Review: The Bluegrass Legit Carbon Helmet Is, Well, Legit

Aug 30, 2022 at 11:49
by Alicia Leggett  

One of the mainstay helmets on today's downhill race tracks is this sleek-looking thing from Bluegrass Eagle, the gravity-oriented subsidiary of Italian brand MET Helmets. The Bluegrass Legit Carbon Helmet has been around for a few years now, but it just recently received its U.S. CPSC rating in addition to all its international credentials, which means distribution will now happen a bit closer to my home in the United States. And, in the nearly four years since its original release, the Legit Carbon has remained at the forefront with its timeless look and respectable weight, weighing in between 1100-1200 g throughout the generous XS to XL size range.
Bluegrass Legit Carbon Details

• DH-certified full-face helmet
• 15 vents
• Removable and washable cheek pads, liner, and strap covers
• Mips-E2 Brain Protection System
• Safety release fixed-position visor
• Weight (size M): 1100 g claimed
• Sizes: XS, S, M, L, XL
• Price: $550 USD

Like many high-end DH-certified helmets, this one has removable cheekpads to make it a reasonable option for pedaling to enduro stages, rotational impact protection courtesy of Mips, and a polished look - available in both slightly iridescent glossy and matte blacks - and it's accompanied by a lofty price tag.


The helmet has surpassed the testing criteria for the CE (Europe), AS/NZS (Australia and New Zealand), ASTM (US), and CPSC (more stringent US) safety standards, so it does check lots of boxes when dropped from varying heights and hit with a range of impacts. Outside of lab scenarios, impacts are likely to be less-than-straight-on and more complex, meaning that rotational impact protection also comes into play, and this helmet includes a full-face-specific Mips liner to help diffuse those rotational forces.

========

What to produce - List the four safety standards whose testing criteria the helmet has surpassed, according to the review of the Bluegrass Legit Carbon Helmet, and give the place noted in parentheses after each.

========

ML estimates for materials that may not exist

We ran ML-DD-RSH-CAM on iodine on the selenium site (I(Se)) in cubic GeK4Se4 [P-43n, #218] (remark: further charges may be stable) and found that its E(+1/0) - E_VBM is 2.68 eV.
We ran ML-r2SCAN on cubic Ba2LaPtTe6 [Fm-3m, #225] and found that its estimated band-gap energy is 0.00 eV.
When an InxGa1−xAs (x = 0.8125)/InxGa1−xAs (x = 0.125) heterostructure, (001) orientation, at the in-plane lattice constant of GaAs is calculated with ML-HSE06 + SOC (remark: this method failed a lab check), the barrier height for holes going from In0.8125Ga0.1875As to In0.125Ga0.875As is 0.23 eV.
When BaO–La2O3–Al2O3–SiO2 glass (53.5 mol% BaO, 21.1 mol% La2O3, 19.7 mol% Al2O3, 5.6 mol% SiO2) is calculated with ML-r2SCAN+rVV10 (remark: a learned potential made the glass), the dens. is 5.11 g cm⁻³.
We ran ML-r2SCAN+rVV10 with HSE06 band edges on the Pt3Sn (111)–YVO4 (100) (zircon structure) interface and found that its barrier height ΦBn is 0.66 eV.
We ran ML-r2SCAN on Si0.56Ta0.31Sc0.13O1.16N0.62 glass (remark: a learned potential made the glass) and found that its estimated bandgap energy with band tails included is 2.63 eV.
We ran ML-r2SCAN on Ac7Fe21PbO43 [P21] and found that its static dielectric constant κ is 20.9.
When orthorhombic N2Pr4Te3 [Pnma, #62] is calculated with ML-r2SCAN+rVV10 (remark: 4f levels left out), the estimated band-gap energy is 1.16 eV.
When orthorhombic B9Cr4La3Ni3 [Cmmm, #65] is calculated with ML-r2SCAN, the room-temperature resistivity is 83 micro-ohm cm.
When Ge21As16Te31Se32 glass (at.%) is calculated with ML-r2SCAN+D3 (remark: a learned potential made the glass), the estimated Eg excluding tail states is 1.25 eV.
When La2O3–SrO glass (62.6 mol% La2O3, 37.4 mol% SrO) is calculated with ML-r2SCAN with HSE06's shift (remark: a learned potential made the glass; this method failed a lab check), the estimated Tauc optical gap is 4.64 eV.
We ran an ML model of a learned potential on amorphous Ga47Si6Se47 and found that its dens. is 4.48 g cm⁻³.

========

Answer section -
- CE (Europe)
- AS/NZS (Australia and New Zealand)
- ASTM (US)
- CPSC (more stringent US)